**Exercise details**
Give again the lines of the data from its first line through the line with "enthalpy [eV per". Change nothing.

┌─ Supplied information

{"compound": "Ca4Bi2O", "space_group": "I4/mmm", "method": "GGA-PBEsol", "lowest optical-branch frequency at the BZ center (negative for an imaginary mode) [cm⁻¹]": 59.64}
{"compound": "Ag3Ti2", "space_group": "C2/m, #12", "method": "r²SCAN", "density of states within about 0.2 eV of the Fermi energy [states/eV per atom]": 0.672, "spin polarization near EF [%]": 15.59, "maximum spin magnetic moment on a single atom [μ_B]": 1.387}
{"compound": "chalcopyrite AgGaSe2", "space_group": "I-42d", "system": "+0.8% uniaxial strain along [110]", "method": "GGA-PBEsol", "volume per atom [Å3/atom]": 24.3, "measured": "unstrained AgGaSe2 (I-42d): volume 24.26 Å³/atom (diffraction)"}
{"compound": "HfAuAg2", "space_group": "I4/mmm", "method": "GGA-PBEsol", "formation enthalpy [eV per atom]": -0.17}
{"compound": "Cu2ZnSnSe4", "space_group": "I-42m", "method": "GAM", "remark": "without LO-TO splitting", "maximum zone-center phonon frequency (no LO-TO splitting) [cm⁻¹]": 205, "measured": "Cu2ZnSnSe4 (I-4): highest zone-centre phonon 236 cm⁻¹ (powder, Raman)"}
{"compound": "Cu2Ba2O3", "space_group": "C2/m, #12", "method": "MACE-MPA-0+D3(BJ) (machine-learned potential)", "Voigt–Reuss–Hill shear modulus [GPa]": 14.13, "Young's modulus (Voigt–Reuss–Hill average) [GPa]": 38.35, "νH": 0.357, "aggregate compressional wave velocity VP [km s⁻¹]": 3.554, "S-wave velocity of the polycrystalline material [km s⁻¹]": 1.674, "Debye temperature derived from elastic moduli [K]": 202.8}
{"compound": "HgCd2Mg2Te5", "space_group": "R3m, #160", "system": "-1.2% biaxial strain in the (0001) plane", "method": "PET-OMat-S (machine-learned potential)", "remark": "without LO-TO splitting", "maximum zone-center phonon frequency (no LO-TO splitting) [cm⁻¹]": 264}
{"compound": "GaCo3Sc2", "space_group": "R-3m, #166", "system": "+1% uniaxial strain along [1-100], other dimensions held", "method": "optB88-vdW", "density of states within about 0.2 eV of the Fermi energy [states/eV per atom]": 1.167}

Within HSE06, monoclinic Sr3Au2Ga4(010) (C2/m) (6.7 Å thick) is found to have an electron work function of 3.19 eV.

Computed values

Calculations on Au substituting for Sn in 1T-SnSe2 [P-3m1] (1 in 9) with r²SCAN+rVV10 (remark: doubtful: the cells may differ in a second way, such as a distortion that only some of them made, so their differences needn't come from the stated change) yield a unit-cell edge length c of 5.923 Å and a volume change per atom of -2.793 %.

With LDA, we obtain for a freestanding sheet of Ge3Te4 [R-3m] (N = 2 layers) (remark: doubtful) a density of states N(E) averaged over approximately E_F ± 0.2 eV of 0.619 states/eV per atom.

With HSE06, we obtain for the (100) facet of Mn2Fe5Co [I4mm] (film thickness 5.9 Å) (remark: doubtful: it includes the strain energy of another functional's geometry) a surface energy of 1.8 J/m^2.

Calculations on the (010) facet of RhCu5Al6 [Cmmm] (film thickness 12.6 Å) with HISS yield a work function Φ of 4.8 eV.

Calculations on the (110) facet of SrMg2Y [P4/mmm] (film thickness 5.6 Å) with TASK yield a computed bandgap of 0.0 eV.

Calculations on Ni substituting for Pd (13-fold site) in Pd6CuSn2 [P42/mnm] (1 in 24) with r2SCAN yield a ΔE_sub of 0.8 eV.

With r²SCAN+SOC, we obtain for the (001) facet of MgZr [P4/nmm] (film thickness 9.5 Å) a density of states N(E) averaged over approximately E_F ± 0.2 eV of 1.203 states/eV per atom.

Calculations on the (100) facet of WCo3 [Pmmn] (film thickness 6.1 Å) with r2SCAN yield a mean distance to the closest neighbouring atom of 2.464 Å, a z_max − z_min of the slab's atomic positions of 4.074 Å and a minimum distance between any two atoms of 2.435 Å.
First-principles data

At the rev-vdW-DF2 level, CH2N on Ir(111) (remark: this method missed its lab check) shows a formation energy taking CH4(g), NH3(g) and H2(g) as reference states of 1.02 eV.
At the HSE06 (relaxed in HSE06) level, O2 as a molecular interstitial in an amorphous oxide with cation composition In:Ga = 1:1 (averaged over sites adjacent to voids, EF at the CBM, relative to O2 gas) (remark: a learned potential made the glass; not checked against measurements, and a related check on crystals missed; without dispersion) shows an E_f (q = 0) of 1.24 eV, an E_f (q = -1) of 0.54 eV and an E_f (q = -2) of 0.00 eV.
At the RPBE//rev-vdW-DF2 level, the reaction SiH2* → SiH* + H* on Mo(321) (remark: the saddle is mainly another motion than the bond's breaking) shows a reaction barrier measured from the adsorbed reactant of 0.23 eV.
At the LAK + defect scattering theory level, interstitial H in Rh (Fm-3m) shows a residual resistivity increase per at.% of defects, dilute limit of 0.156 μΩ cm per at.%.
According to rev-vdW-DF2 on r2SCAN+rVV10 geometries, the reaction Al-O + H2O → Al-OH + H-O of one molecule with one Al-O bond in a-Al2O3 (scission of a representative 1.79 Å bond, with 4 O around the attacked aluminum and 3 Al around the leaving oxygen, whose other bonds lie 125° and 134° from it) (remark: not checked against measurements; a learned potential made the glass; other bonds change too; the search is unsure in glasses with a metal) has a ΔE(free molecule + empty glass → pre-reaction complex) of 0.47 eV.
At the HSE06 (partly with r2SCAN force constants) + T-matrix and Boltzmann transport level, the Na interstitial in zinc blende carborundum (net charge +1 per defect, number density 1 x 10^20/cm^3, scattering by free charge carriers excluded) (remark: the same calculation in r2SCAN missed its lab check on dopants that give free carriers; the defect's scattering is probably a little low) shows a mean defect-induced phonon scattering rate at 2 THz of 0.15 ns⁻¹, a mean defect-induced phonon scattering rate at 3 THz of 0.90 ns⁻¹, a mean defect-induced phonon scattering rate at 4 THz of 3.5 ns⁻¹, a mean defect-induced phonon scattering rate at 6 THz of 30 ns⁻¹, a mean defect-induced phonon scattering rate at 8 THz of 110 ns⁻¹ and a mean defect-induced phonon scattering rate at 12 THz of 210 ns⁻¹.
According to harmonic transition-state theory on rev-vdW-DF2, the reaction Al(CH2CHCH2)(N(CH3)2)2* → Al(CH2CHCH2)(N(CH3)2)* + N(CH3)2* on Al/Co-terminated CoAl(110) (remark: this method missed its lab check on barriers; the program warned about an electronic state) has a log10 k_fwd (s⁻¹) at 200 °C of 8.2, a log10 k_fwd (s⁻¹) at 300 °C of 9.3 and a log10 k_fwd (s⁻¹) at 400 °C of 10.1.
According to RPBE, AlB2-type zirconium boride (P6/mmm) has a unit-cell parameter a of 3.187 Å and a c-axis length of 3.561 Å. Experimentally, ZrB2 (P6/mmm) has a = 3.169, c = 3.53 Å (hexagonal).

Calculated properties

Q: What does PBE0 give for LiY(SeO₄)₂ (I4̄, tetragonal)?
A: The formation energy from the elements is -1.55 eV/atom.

└─

**Problem solution**
{"compound": "Ca4Bi2O", "space_group": "I4/mmm", "method": "GGA-PBEsol", "lowest optical-branch frequency at the BZ center (negative for an imaginary mode) [cm⁻¹]": 59.64}
{"compound": "Ag3Ti2", "space_group": "C2/m, #12", "method": "r²SCAN", "density of states within about 0.2 eV of the Fermi energy [states/eV per atom]": 0.672, "spin polarization near EF [%]": 15.59, "maximum spin magnetic moment on a single atom [μ_B]": 1.387}
{"compound": "chalcopyrite AgGaSe2", "space_group": "I-42d", "system": "+0.8% uniaxial strain along [110]", "method": "GGA-PBEsol", "volume per atom [Å3/atom]": 24.3, "measured": "unstrained AgGaSe2 (I-42d): volume 24.26 Å³/atom (diffraction)"}
{"compound": "HfAuAg2", "space_group": "I4/mmm", "method": "GGA-PBEsol", "formation enthalpy [eV per atom]": -0.17}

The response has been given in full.